Essex farmer Guy Smith is calling for growers everywhere to respond to the government’s pesticides consultation.

Here he explains why:

“Like most farmers, I relish form-filling about as much as I relish blood poisoning. It is one of those jobs that is all too easy put off until tomorrow. However, there is a form on the DEFRA website that I would urge you to look at and fill in.

It is part of a consultation exercise looking at issues surrounding pesticide use, particularly the vexed issue of notification for “bystanders”, probably better described as residential neighbours.

When I talk to farmers about this issue the usual response is that generally there are no problems with 99% of their neighbours. Most have been spraying beside gardens for years without complaint.

However, among this harmony there are some notable and highly vocal exceptions. It is quite clear some people feel their health is being seriously compromised by the use of crop protection materials and, not surprisingly, they feel very strongly about it to the point they’ll take every opportunity to speak out and complain.
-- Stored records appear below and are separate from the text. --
DFT results

| Formula | Space group | Case | Functional | Volume [Å³/atom] |
|---|---|---|---|---|
| AlGaPSb | P3m1 | - | WC | 24.6 |
| L11 CuNi | R-3m | at a pressure of 4 GPa | r²SCAN+rVV10 | 10.5 |
| CdCaGe | P-62m | - | PET-OMAD-S (machine-learned potential) | 22.3 |
| La2Mn2O3Se2 | I4/mmm | no spin | DFT (PBEsol) | 15.2 |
First-principles data

ZnGeN2 [R-3m], +0.5% biaxial strain in the (0001) plane by PBEsol on HSE06 bands + spin-orbit coupling → electron mobility at 300 K (mean over directions) 205.8 cm²/(V s), electron mobility at 300 K (in the strained plane, on average) 221.4 cm²/(V s), electron mobility at 300 K (normal to the strained plane) 174.8 cm²/(V s), hole mobility at 300 K (mean over directions) 63.87 cm²/(V s), hole mobility at 300 K (in the strained plane, on average) 51.42 cm²/(V s), hole mobility at 300 K (normal to the strained plane) 88.78 cm²/(V s); vs observed: ZnGeN2 (alloy, P63mc): electron mobility 17 cm²/(V s) (film, 295 K, Hall mobility, Hall effect)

And this may be the nub of the problem. For the silent majority, spraying doesn’t appear to be a problem but you don’t hear much from the reticent, no matter how content they may be. This makes it imperative that we farmers speak out to keep the issue in balance. But, let’s face it, it’s hardly in our nature, is it?

Let me give you a neat illustration of this. Ten years ago the Curry Commission consulted widely and thoroughly in investigations that eventually led to a very important report that affected farm policy at the highest level. If you look at the back of the report there are long lists of all those organisations that bothered to make submissions.

They include the Wellington Llama Club, Camden Council and Bath Association of Graduate Women. But farmer organisations listed, particularly local or regional farmer groups, are notable only by their scarcity.

What mystifies me here is that I know for a fact that across rural Britain there are hundreds of farmers’ clubs and agricultural associations with collective memberships that amount to tens of thousands. But, while they spend time and energy organising shows and ploughing matches or putting together farm walks and winter meetings, they would never consider replying to a government consultation exercise on an issue that affects the everyday activities of farmers.

And yet, in complete contrast, there is a legion of small, largely non-agricultural, highly politically motivated groups who are poised over their computer keyboards keen to have their say.

I have no doubt that this piece will provoke some letters to Farmers Weekly lambasting me for daring to suggest concerns about pesticides are in some way talked up by a vocal minority. I hope it does, because it will prove my very point. Meanwhile thousands of farmers will read the article and then get on with some “proper” work.”